Suppose $I$ is the set of vertices of the regular icosahedron, here is a link of the icosahedron: http://www.werheit.mynetcologne.de/icosaeder.gif
Let $F(I)$ be the space of complex functions on $I$, that is functions $f\colon I\rightarrow \mathbb{C}$. We know that $A_5$ acts on the icosahedron so we have a 12 dimensional representation of $A_5$: I believe that the representation is defined by $\rho(g) f(x)=f(gx)$ for $g\in A_5$. Now I have to decompose this representation in a direct sum of irreducible representations. Of course the function which is constant, gives a 1-dimensional sub representation.
What I thought was that if you choose for example 4 different complex numbers and you assign these 4 complex numbers to the vertices in all different ways, then you will have that this subspace will be invariant under the actions of $A_5$, because that is how you constructed it. I don't know if this is the way I should tackle this problem. Thanks.
It's hard to help without knowing your background knowledge.Here is one approach.
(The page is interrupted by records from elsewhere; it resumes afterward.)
Relaxed structures: Hf2ZrTiN4

Biaxial strain was applied to Hf2ZrTiN4 in the (001) plane. Positive strain is tensile. Indices refer to the conventional cell of the ordered crystal (Pmm2). The atoms and the rest of the lattice relaxed, so that the only stress is the imposed one.

Hf2ZrTiN4 (Pmm2), -2% biaxial strain in the (001) plane, relaxed in PBE (VASP):
{"group": "Pmm2", "cell": {"a": 3.121, "b": 4.403, "c": 6.446}, "sites": [["Hf", "1a", 0, 0, 0.0019], ["Hf", "1d", 0.5, 0.5, 0.743], ["N", "1b", 0, 0.5, 0.5068], ["N", "1b", 0, 0.5, 0.9935], ["N", "1c", 0.5, 0, 0.2532], ["N", "1c", 0.5, 0, 0.7473], ["Ti", "1a", 0, 0, 0.4968], ["Zr", "1d", 0.5, 0.5, 0.2575]]}

Hf2ZrTiN4 (Pmm2), -1% biaxial strain in the (001) plane, relaxed in PBE (VASP):
{"group": "Pmm2", "cell": {"a": 3.153, "b": 4.448, "c": 6.399}, "sites": [["Hf", "1a", 0, 0, 0.0021], ["Hf", "1d", 0.5, 0.5, 0.7432], ["N", "1b", 0, 0.5, 0.5069], ["N", "1b", 0, 0.5, 0.9935], ["N", "1c", 0.5, 0, 0.2528], ["N", "1c", 0.5, 0, 0.7477], ["Ti", "1a", 0, 0, 0.4964], ["Zr", "1d", 0.5, 0.5, 0.2573]]}

Hf2ZrTiN4 (Pmm2), +1% biaxial strain in the (001) plane, relaxed in PBE (VASP):
{"group": "Pmm2", "cell": {"a": 3.216, "b": 4.538, "c": 6.311}, "sites": [["Hf", "1a", 0, 0, 0.0025], ["Hf", "1d", 0.5, 0.5, 0.7436], ["N", "1b", 0, 0.5, 0.507], ["N", "1b", 0, 0.5, 0.9938], ["N", "1c", 0.5, 0, 0.2519], ["N", "1c", 0.5, 0, 0.7484], ["Ti", "1a", 0, 0, 0.4957], ["Zr", "1d", 0.5, 0.5, 0.2571]]}

Hf2ZrTiN4 (Pmm2), +2% biaxial strain in the (001) plane, relaxed in PBE (VASP):
{"group": "Pmm2", "cell": {"a": 3.248, "b": 4.583, "c": 6.271}, "sites": [["Hf", "1a", 0, 0, 0.0025], ["Hf", "1d", 0.5, 0.5, 0.7439], ["N", "1b", 0, 0.5, 0.507], ["N", "1b", 0, 0.5, 0.994], ["N", "1c", 0.5, 0, 0.2517], ["N", "1c", 0.5, 0, 0.7486], ["Ti", "1a", 0, 0, 0.4955], ["Zr", "1d", 0.5, 0.5, 0.2568]]}

Hf2ZrTiN4 (Pmm2), +2% biaxial strain in the (001) plane, other dimensions held, relaxed in PBE (VASP):
{"group": "Pmm2", "cell": {"a": 3.248, "b": 4.583, "c": 6.354}, "sites": [["Hf", "1a", 0, 0, 0.0028], ["Hf", "1d", 0.5, 0.5, 0.7433], ["N", "1b", 0, 0.5, 0.5075], ["N", "1b", 0, 0.5, 0.9935], ["N", "1c", 0.5, 0, 0.2507], ["N", "1c", 0.5, 0, 0.7498], ["Ti", "1a", 0, 0, 0.4949], ["Zr", "1d", 0.5, 0.5, 0.2575]]}

Relaxed structures: Pb2Sn2S3Se3

Sheets with different numbers of (100) layers were taken from layered Pb2Sn2S3Se3, stacked as in the bulk. Indices refer to the conventional cell of the ordered crystal (C2/m). Each sheet stands free in vacuum, and its atoms and in-plane lattice relaxed.

A sheet of Pb2Sn2S3Se3 (C2/m), 1 layer, relaxed in PBE+D3(BJ) (Quantum ESPRESSO):
10
Lattice="3.9794 0 0 0 6.9866 0 0 0 19.646" pbc="T T F"
Se 1.99 5.687 6.507
S 0 2.609 6.633
Pb 1.99 1.213 7.947
Sn 0 4.709 8.046
S 0 0 9.823
Se 1.99 3.493 9.823
Sn 0 2.278 11.6
Pb 1.99 5.774 11.699
S 0 4.378 13.013
Se 1.99 1.299 13.139

A sheet of Pb2Sn2S3Se3 (C2/m), 2 layers, relaxed in PBE+D3(BJ) (Quantum ESPRESSO):
20
Lattice="3.9827 0 0 0 7.0022 0 0 0 28.5216" pbc="T T F"
Se 1.991 5.597 6.428
S 0 2.545 6.563
Pb 1.991 1.13 7.854
Sn 0 4.651 7.988
S 0 6.814 9.629
Se 1.991 3.452 9.712
Sn 0 2.32 11.624
Pb 1.991 5.77 11.59
S 0 4.432 12.984
Se 1.991 1.237 13.121
Se 0 6.586 15.401
S 1.991 3.39 15.538
Pb 0 2.053 16.931
Sn 1.991 5.503 16.897
Se 0 4.371 18.81
S 1.991 1.009 18.893
Sn 1.991 3.172 20.534
Pb 0 6.692 20.668
S 1.991 5.278 21.959
Se 0 2.226 22.093

Relaxed crystal structures

CuScSnSe3 (Cmcm), relaxed in r2SCAN:
{"group": "Cmcm", "cell": {"a": 3.914, "b": 13.303, "c": 10.115}, "sites": [["Sn", "4c", 0, 0.7604, 0.25], ["Cu", "4c", 0, 0.4699, 0.25], ["Sc", "4a", 0, 0, 0], ["Se", "8f", 0, 0.3625, 0.0583], ["Se", "4c", 0, 0.0805, 0.25]]}

KCu4SnSe4 (P4/mmm), relaxed in r2SCAN:
{"group": "P4/mmm", "cell": {"a": 3.841, "c": 13.83}, "sites": [["K", "1a", 0, 0, 0], ["Sn", "1d", 0.5, 0.5, 0.5], ["Cu", "4i", 0, 0.5, 0.2533], ["Se", "2h", 0.5, 0.5, 0.1461], ["Se", "2g", 0, 0, 0.3717]]}

Cu2SnSiSe4 (Ama2), relaxed in r2SCAN:
{"group": "Ama2", "cell": {"a": 10.514, "b": 11.043, "c": 6.96}, "sites": [["Sn", "4a", 0, 0, 0.02], ["Si", "4b", 0.25, 0.1409, 0.4486], ["Cu", "8c", 0.1144, 0.2984, 0.7238], ["Se", "4b", 0.25, 0.9759, 0.2403], ["Se", "4b", 0.25, 0.1085, 0.7708], ["Se", "8c", 0.0814, 0.2591, 0.365]]}

SrCu2GeSe4 (Ama2), relaxed in r2SCAN:
{"group": "Ama2", "cell": {"a": 9.774, "b": 10.461, "c": 8.145}, "sites": [["Sr", "4a", 0, 0, 0.02], ["Ge", "4b", 0.25, 0.1046, 0.4985], ["Cu", "8c", 0.1161, 0.2604, 0.7959], ["Se", "4b", 0.25, 0.9626, 0.2657], ["Se", "4b", 0.25, 0.0551, 0.7927], ["Se", "8c", 0.0318, 0.2054, 0.5202]]}

CuSnTa2Se4 (R3m), relaxed in r2SCAN:
{"group": "R3m", "cell": {"a": 3.472, "c": 48.176}, "sites": [["Sn", "3a", 0, 0, 0.3333], ["Ta", "3a", 0, 0, 0.7629], ["Ta", "3a", 0, 0, 0.5747], ["Cu", "3a", 0, 0, 0.8259], ["Se", "3a", 0, 0, 0.062], ["Se", "3a", 0, 0, 0.9424], ["Se", "3a", 0, 0, 0.1312], ["Se", "3a", 0, 0, 0.8739]]}

Sr2Cu2SnSe4 (R-3m), relaxed in r2SCAN:
{"group": "R-3m", "cell": {"a": 4.24, "c": 42.814}, "sites": [["Sn", "3a", 0, 0, 0], ["Sr", "6c", 0, 0, 0.4191], ["Cu", "6c", 0, 0, 0.1877], ["Se", "6c", 0, 0, 0.2913], ["Se", "6c", 0, 0, 0.1296]]}

CuScSnSe3 (Ama2), relaxed in r2SCAN:
{"group": "Ama2", "cell": {"a": 10.197, "b": 13.291, "c": 4.008}, "sites": [["Cu", "4b", 0.25, 0.0318, 0], ["Sc", "4a", 0, 0, 0.4525], ["Sn", "4b", 0.25, 0.2421, 0.6045], ["Se", "4b", 0.25, 0.4229, 0.9773], ["Se", "8c", 0.0553, 0.1343, 0.9485]]}

Ca6Cu2Sn2Se9 (R-3m), relaxed in r2SCAN:
{"group": "R-3m", "cell": {"a": 4.177, "c": 93.433}, "sites": [["Se", "3a", 0, 0, 0], ["Ca", "6c", 0, 0, 0.3517], ["Se", "6c", 0, 0, 0.7034], ["Sn", "6c", 0, 0, 0.0563], ["Se", "6c", 0, 0, 0.4092], ["Ca", "6c", 0, 0, 0.7609], ["Se", "6c", 0, 0, 0.1126], ["Ca", "6c", 0, 0, 0.4643], ["Se", "6c", 0, 0, 0.816], ["Cu", "6c", 0, 0, 0.1576]]}

Pb6Cu2Sn2Se9 (R-3m), relaxed in r2SCAN:
{"group": "R-3m", "cell": {"a": 4.285, "c": 96.007}, "sites": [["Se", "3a", 0, 0, 0], ["Sn", "6c", 0, 0, 0.3513], ["Se", "6c", 0, 0, 0.7025], ["Pb", "6c", 0, 0, 0.0549], ["Se", "6c", 0, 0, 0.4072], ["Pb", "6c", 0, 0, 0.7595], ["Se", "6c", 0, 0, 0.1118], ["Pb", "6c", 0, 0, 0.4641], ["Se", "6c", 0, 0, 0.8172], ["Cu", "6c", 0, 0, 0.1569]]}

Pb6Cu2Sn2Se9 (C2/m), relaxed in r2SCAN:
{"group": "C2/m", "cell": {"a": 7.542, "b": 4.277, "c": 31.963, "beta": 95.6}, "sites": [["Se", "2a", 0, 0, 0], ["Sn", "4i", 0.3557, 0, 0.0539], ["Se", "4i", 0.7087, 0, 0.1074], ["Pb", "4i", 0.0687, 0, 0.1647], ["Se", "4i", 0.4193, 0, 0.2212], ["Pb", "4i", 0.7858, 0, 0.2783], ["Se", "4i", 0.1306, 0, 0.335], ["Pb", "4i", 0.5092, 0, 0.3919], ["Se", "4i", 0.8417, 0, 0.4498], ["Cu", "4i", 0.2472, 0, 0.4781]]}

Pb6Cu2Sn2Se9 (C2/m), relaxed in r2SCAN:
{"group": "C2/m", "cell": {"a": 7.648, "b": 4.276, "c": 31.875, "beta": 95.93}, "sites": [["Se", "2a", 0, 0, 0], ["Pb", "4i", 0.3581, 0, 0.0566], ["Se", "4i", 0.7094, 0, 0.1131], ["Pb", "4i", 0.0751, 0, 0.1698], ["Se", "4i", 0.4194, 0, 0.2263], ["Pb", "4i", 0.7953, 0, 0.2832], ["Se", "4i", 0.131, 0, 0.34], ["Sn", "4i", 0.5267, 0, 0.3942], ["Se", "4i", 0.8386, 0, 0.4491], ["Cu", "4i", 0.2726, 0, 0.4807]]}

Relaxed structures: BaSrCaB2O6

In BaSrCaB2O6, every Ca atom was replaced by Mg, Zn or Cd. Each began in the structure of BaSrCaB2O6, and the atoms and the lattice relaxed within its symmetry.

BaSrCaB2O6 (Cm), relaxed in r2SCAN+D3(BJ):
{"group": "Cm", "cell": {"a": 9.483, "b": 5.351, "c": 6.516, "beta": 119.61}, "sites": [["B", "2a", 0.0561, 0.5, 0.7501], ["B", "2a", 0.4454, 0, 0.248], ["Ba", "2a", 0.2912, 0.5, 0.3178], ["Ca", "2a", 0.4986, 0.5, 0.0008], ["O", "2a", 0.2188, 0.5, 0.8213], ["O", "2a", 0.2788, 0, 0.1447], ["O", "4b", 0.0295, 0.2761, 0.2936], ["O", "4b", 0.4722, 0.2211, 0.72], ["Sr", "2a", 0.2075, 0, 0.6902]]}

BaSrMgB2O6 (Cm), relaxed in PBEsol:
{"group": "Cm", "cell": {"a": 9.199, "b": 5.204, "c": 6.17, "beta": 118.5}, "sites": [["B", "2a", 0.0702, 0.5, 0.7651], ["B", "2a", 0.4311, 0, 0.2316], ["Ba", "2a", 0.2874, 0.5, 0.3261], ["Mg", "2a", 0.4989, 0.5, 0], ["O", "2a", 0.2325, 0.5, 0.8096], ["O", "2a", 0.2639, 0, 0.1591], ["O", "4b", 0.0144, 0.2685, 0.2616], ["O", "4b", 0.4872, 0.2284, 0.7465], ["Sr", "2a", 0.2126, 0, 0.6924]]}

BaSrMgB2O6 (Cm), relaxed in r2SCAN+D3(BJ):
{"group": "Cm", "cell": {"a": 9.201, "b": 5.211, "c": 6.154, "beta": 118.31}, "sites": [["B", "2a", 0.0725, 0.5, 0.7662], ["B", "2a", 0.4287, 0, 0.2302], ["Ba", "2a", 0.2866, 0.5, 0.329], ["Mg", "2a", 0.4991, 0.5, 0.0002], ["O", "2a", 0.2331, 0.5, 0.8054], ["O", "2a", 0.2632, 0, 0.1639], ["O", "4b", 0.0109, 0.2697, 0.2574], ["O", "4b", 0.4907, 0.2274, 0.7501], ["Sr", "2a", 0.2135, 0, 0.6901]]}

BaSrZnB2O6 (Cm), relaxed in PBEsol:
{"group": "Cm", "cell": {"a": 9.353, "b": 5.153, "c": 6.134, "beta": 117.43}, "sites": [["B", "2a", 0.0625, 0.5, 0.7665], ["B", "2a", 0.4403, 0, 0.231], ["Ba", "2a", 0.2904, 0.5, 0.3216], ["O", "2a", 0.2209, 0.5, 0.8098], ["O", "2a", 0.2769, 0, 0.152], ["O", "4b", 0.0241, 0.2662, 0.2691], ["O", "4b", 0.4793, 0.2305, 0.7438], ["Sr", "2a", 0.2076, 0, 0.6938], ["Zn", "2a", 0.4946, 0.5, 0.9996]]}

BaSrZnB2O6 (Cm), relaxed in r2SCAN+D3(BJ):
{"group": "Cm", "cell": {"a": 9.346, "b": 5.169, "c": 6.128, "beta": 117.35}, "sites": [["B", "2a", 0.0649, 0.5, 0.7668], ["B", "2a", 0.4375, 0, 0.23], ["Ba", "2a", 0.2895, 0.5, 0.3249], ["O", "2a", 0.2222, 0.5, 0.8064], ["O", "2a", 0.275, 0, 0.1551], ["O", "4b", 0.0205, 0.2678, 0.2659], ["O", "4b", 0.4827, 0.229, 0.7465], ["Sr", "2a", 0.2087, 0, 0.6915], ["Zn", "2a", 0.496, 0.5, 0.0002]]}

BaSrCdB2O6 (Cm), relaxed in PBEsol:
{"group": "Cm", "cell": {"a": 9.49, "b": 5.261, "c": 6.435, "beta": 118.65}, "sites": [["B", "2a", 0.0527, 0.5, 0.7532], ["B", "2a", 0.4493, 0, 0.2454], ["Ba", "2a", 0.292, 0.5, 0.313], ["Cd", "2a", 0.4971, 0.5, 0.002], ["O", "2a", 0.2138, 0.5, 0.8218], ["O", "2a", 0.2844, 0, 0.14], ["O", "4b", 0.0351, 0.2721, 0.2965], ["O", "4b", 0.467, 0.2252, 0.7183], ["Sr", "2a", 0.2064, 0, 0.695]]}

BaSrCdB2O6 (Cm), relaxed in r2SCAN+D3(BJ):
{"group": "Cm", "cell": {"a": 9.501, "b": 5.282, "c": 6.443, "beta": 118.74}, "sites": [["B", "2a", 0.0546, 0.5, 0.7535], ["B", "2a", 0.4475, 0, 0.2448], ["Ba", "2a", 0.2913, 0.5, 0.3149], ["Cd", "2a", 0.4974, 0.5, 0.0022], ["O", "2a", 0.2146, 0.5, 0.8185], ["O", "2a", 0.2832, 0, 0.142], ["O", "4b", 0.0324, 0.2737, 0.2943], ["O", "4b", 0.4699, 0.2236, 0.721], ["Sr", "2a", 0.2068, 0, 0.6936]]}

Relaxed surfaces of Sc3Si (Pm-3m)

Miller indices refer to the conventional cell with roughly a = 4.3 Å. A slab's termination, or an adsorbate's site, needn't be the most stable one. Unless it was free, the lattice is the bulk crystal's, which may come from another functional.

A (100) slab (6 Sc and 2 Si atoms, net moment 3.6 μB), relaxed in RPBE with the first 4 atoms held:
8
Lattice="4.3726 0 0 0 4.3726 0 0 0 21.459" pbc="T T F"
Sc 2.186 0 6.281
Sc 0 2.186 6.281
Si 0 0 8.386
Sc 2.186 2.186 8.386
Sc 2.186 0 10.676
Sc 0 2.186 10.676
Si 0 0 12.563
Sc 2.186 2.186 12.989

A (100) slab with N added as an adsorbate (1 N, 12 Sc and 4 Si atoms, net moment 4.9 μB), relaxed in RPBE with the first 8 atoms held:
17
Lattice="4.3726 4.3726 0 -4.3726 4.3726 0 0 0 21.459" pbc="T T F"
Sc -2.186 2.186 6.056
Sc 2.186 2.186 6.056
Si 0 0 6.466
Si 0 4.373 6.466
Sc 0 2.186 8.386
Sc -2.186 4.373 8.386
Sc 2.186 4.373 8.386
Sc 0 6.559 8.386
Si 0 0 10.532
Si 0 4.373 10.532
Sc -2.186 2.186 10.727
Sc 2.186 2.186 10.802
N -2.186 2.186 12.889
Sc -0.082 1.565 13.031
Sc -1.565 4.29 13.031
Sc 1.565 4.455 13.031
Sc 0.082 7.18 13.031

A (100) slab (12 Sc and 4 Si atoms, net moment 6.4 μB), relaxed in RPBE with the first 8 atoms held:
16
Lattice="4.3726 4.3726 0 -4.3726 4.3726 0 0 0 21.459" pbc="T T F"
Sc -2.186 2.186 6.056
Sc 2.186 2.186 6.056
Si 0 0 6.466
Si 0 4.373 6.466
Sc 0 2.186 8.386
Sc -2.186 4.373 8.386
Sc 2.186 4.373 8.386
Sc 0 6.559 8.386
Si 0 0 10.51
Si 0 4.373 10.51
Sc -2.186 2.186 10.746
Sc 2.186 2.186 10.745
Sc 0 1.562 12.977
Sc -1.562 4.372 12.977
Sc 1.562 4.373 12.977
Sc 0 7.183 12.977

Relaxed structures: BaTiO3

One point defect at a time was put into strained BaTiO3: Ti vacancy; Ba vacancy. The perfect cell has 30 atoms. Its lattice was held, and the atoms relaxed.

BaTiO3 (P4mm), under -2.4% of biaxial strain in the (001) plane, relaxed in PBE (Quantum ESPRESSO):
{"group": "P4mm", "cell": {"a": 3.9, "c": 4.424}, "sites": [["Ba", "1a", 0, 0, 0.3941], ["O", "1b", 0.5, 0.5, 0.4748], ["O", "2c", 0, 0.5, 0.9452], ["Ti", "1b", 0.5, 0.5, 0.8806]]}

A neutral Ti vacancy in BaTiO3 (P4mm), under -2.4% of biaxial strain in the (001) plane, 30-atom cell, spin-polarized, relaxed in PBE (Quantum ESPRESSO):
29
Lattice="3.9004 -3.9004 4.4236 3.9004 3.9004 4.4236 -3.9004 0 8.8472" pbc="T T T"
Ba 1.926 -1.99 2.595
Ba 1.926 1.99 2.595
O 0.171 0 2.88
O -1.952 0 4.64
O 1.894 0 4.553
O 3.839 -1.858 4.681
O 3.839 1.858 4.681
Ti 3.914 0 4.804
Ti -0.041 0 4.897
O 3.849 0 6.637
O 0.078 0 6.733
Ba 2.044 -1.982 6.95
Ba 2.044 1.982 6.95
O 1.973 0 8.984
O 0.028 -1.928 9.08
O -1.745 0 9.109
O 5.638 0 9.103
O 0.028 1.928 9.08
O 3.888 -1.909 9.223
O 3.888 1.909 9.223
Ti 0.085 0 9.412
Ti 3.801 0 9.514
O 0.085 0 11.233
O 3.815 0 11.329
Ba 1.894 -2.069 11.59
Ba 1.894 2.069 11.59
O 1.946 0 13.465
Ti 3.89 0 13.664
O 3.87 0 15.428

A neutral Ba vacancy in BaTiO3 (P4mm), under -2.4% of biaxial strain in the (001) plane, 30-atom cell, spin-polarized, relaxed in PBE (Quantum ESPRESSO):
29
Lattice="3.9004 -3.9004 4.4236 3.9004 3.9004 4.4236 -3.9004 0 8.8472" pbc="T T T"
Ti -0.036 -0.016 0.552
O 0.038 0.052 2.298
Ba 1.862 -1.95 2.631
Ba 1.961 1.95 2.646
O 3.898 -1.95 4.642
O 1.942 -0.043 4.632
O 3.923 1.95 4.62
O -1.929 0.03 4.76
Ti 0.025 0.014 5.037
Ti 3.865 0.016 4.976
O 3.938 -0.052 6.722
O -0.008 -0.023 6.802
Ba 1.976 -1.95 7.102
O 0.002 -1.95 9.045
O 3.883 -1.95 9.096
O -1.964 -0.002 9.059
O 5.843 0.043 9.055
O -0.032 1.95 9.146
O 1.972 -0.03 9.183
O 3.925 1.95 9.196
Ti 0.029 0.015 9.325
Ti 3.926 -0.014 9.461
O -0.029 -0.026 11.113
O 3.893 0.023 11.226
Ba 1.984 -1.95 11.5
Ba 1.934 1.95 11.451
O 1.936 0.002 13.482
Ti 3.929 -0.015 13.748
O 3.872 0.026 15.537

Relaxed crystal structures

Nb3Ga (Pm-3n), relaxed in PBEsol:
{"group": "Pm-3n", "cell": {"a": 5.122}, "sites": [["Nb", "6c", 0.25, 0, 0.5], ["Ga", "2a", 0, 0, 0]]}

Relaxed point defects in ZrN4Li2HfMg (P3m1)

Each is one defect in a periodic cell, named by the atoms that it adds and removes. Nearby atoms may have rearranged, and its site needn't be the most stable one. Unless it was free, the lattice is the bulk crystal's, which may come from another functional.

One N vacancy (Hf12Li24Mg12N47Zr12), relaxed in r2SCAN:
107
Lattice="0 0 10.9439 9.798 5.6569 0 -9.798 5.6569 0" pbc="T T T"
Zr 0 0.017 0.017
Zr -4.892 2.825 0.046
Zr -1.619 2.82 0.017
Zr 1.619 2.82 0.017
Zr 4.892 2.825 0.046
Zr -3.259 5.652 0.046
Zr 3.259 5.652 0.046
Zr -1.632 8.494 0.046
Zr 1.632 8.494 0.046
Zr -6.536 5.659 0.051
Zr 0 5.653 0.051
Zr 6.536 5.659 0.051
N 0 1.886 1.172
N -8.162 4.713 1.197
N -4.891 4.709 1.192
N -1.633 4.717 1.197
N 1.633 4.717 1.197
N 4.891 4.709 1.192
N 8.162 4.713 1.197
N -6.53 7.541 1.197
N -3.266 7.542 1.177
N 3.266 7.542 1.177
N 6.53 7.541 1.197
N 0 7.552 1.192
Li -1.608 0.957 2.183
Li 1.608 0.957 2.183
Li 0 3.742 2.183
Li -6.51 3.758 2.178
Li -3.247 3.76 2.176
Li 3.247 3.76 2.176
Li 6.51 3.758 2.178
Li -4.876 6.587 2.178
Li -1.634 6.626 2.178
Li 1.634 6.626 2.178
Li 4.876 6.587 2.178
Li 0 9.45 2.176
Li 0 1.886 3.542
Li -8.117 4.703 3.461
Li -4.895 4.712 3.495
Li 4.895 4.712 3.495
Li 8.117 4.703 3.461
Li -1.619 4.761 3.461
Li 1.619 4.761 3.461
Li -6.498 7.507 3.461
Li -3.266 7.542 3.492
Li 0 7.547 3.495
Li 3.266 7.542 3.492
Li 6.498 7.507 3.461
N -6.517 3.764 4.241
N -3.238 3.755 4.235
N 3.238 3.755 4.235
N 6.517 3.764 4.241
N -4.885 6.59 4.241
N -1.632 6.616 4.241
N 1.632 6.616 4.241
N 4.885 6.59 4.241
N 0 9.461 4.235
N -1.61 0.956 4.268
N 1.61 0.956 4.268
N 0 3.745 4.268
Hf -1.74 2.89 5.433
Hf 1.74 2.89 5.433
Hf 0 11.19 5.433
Hf -3.283 5.681 5.548
Hf 3.283 5.681 5.548
Hf -4.87 8.488 5.548
Hf -1.645 8.459 5.548
Hf 1.645 8.459 5.548
Hf 4.87 8.488 5.548
Hf 0 5.649 5.552
Hf -6.538 5.661 5.552
Hf 6.538 5.661 5.552
N -3.261 1.897 6.549
N 3.261 1.897 6.549
N -1.64 4.705 6.549
N 1.64 4.705 6.549
N -1.621 10.369 6.549
N 1.621 10.369 6.549
N -4.902 4.716 6.564
N 4.902 4.716 6.564
N -3.266 7.542 6.577
N 0 7.538 6.564
N 3.266 7.542 6.577
Mg 0 1.886 8.338
Mg -3.254 1.892 8.512
Mg 3.254 1.892 8.512
Mg -8.176 4.722 8.512
Mg -4.902 4.716 8.528
Mg -1.632 4.7 8.512
Mg 1.632 4.7 8.512
Mg 4.902 4.716 8.528
Mg 8.176 4.722 8.512
Mg -3.266 7.542 8.539
Mg 0 7.539 8.528
Mg 3.266 7.542 8.539
N -6.535 3.773 9.665
N -3.265 3.771 9.665
N 0 3.775 9.667
N 3.265 3.771 9.665
N 6.535 3.773 9.665
N -8.162 6.598 9.667
N -4.902 6.601 9.665
N -1.633 6.596 9.665
N 1.633 6.596 9.665
N 4.902 6.601 9.665
N 8.162 6.598 9.667
N 0 9.429 9.665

The transitive action of $A_5$ of degree $12$ has stabilizer of order $5$, which has four orbits, two of size $5$ and two of size $1$. So $A_5$ has four orbits on $I^2$ so, by a standard result on permutation characters (the fixed point formula applied to $A_5$ on $I^2$), we have $\langle \chi,\chi \rangle = 4$, where $\chi$ is the character of $f$.
Now the degrees of the irreducible characters of $A_5$ are $1,3,3,4, 5$, so the only possibility for the decomposition giving $\langle \chi,\chi \rangle = 4$ is as $12 = 1+3+3+5$.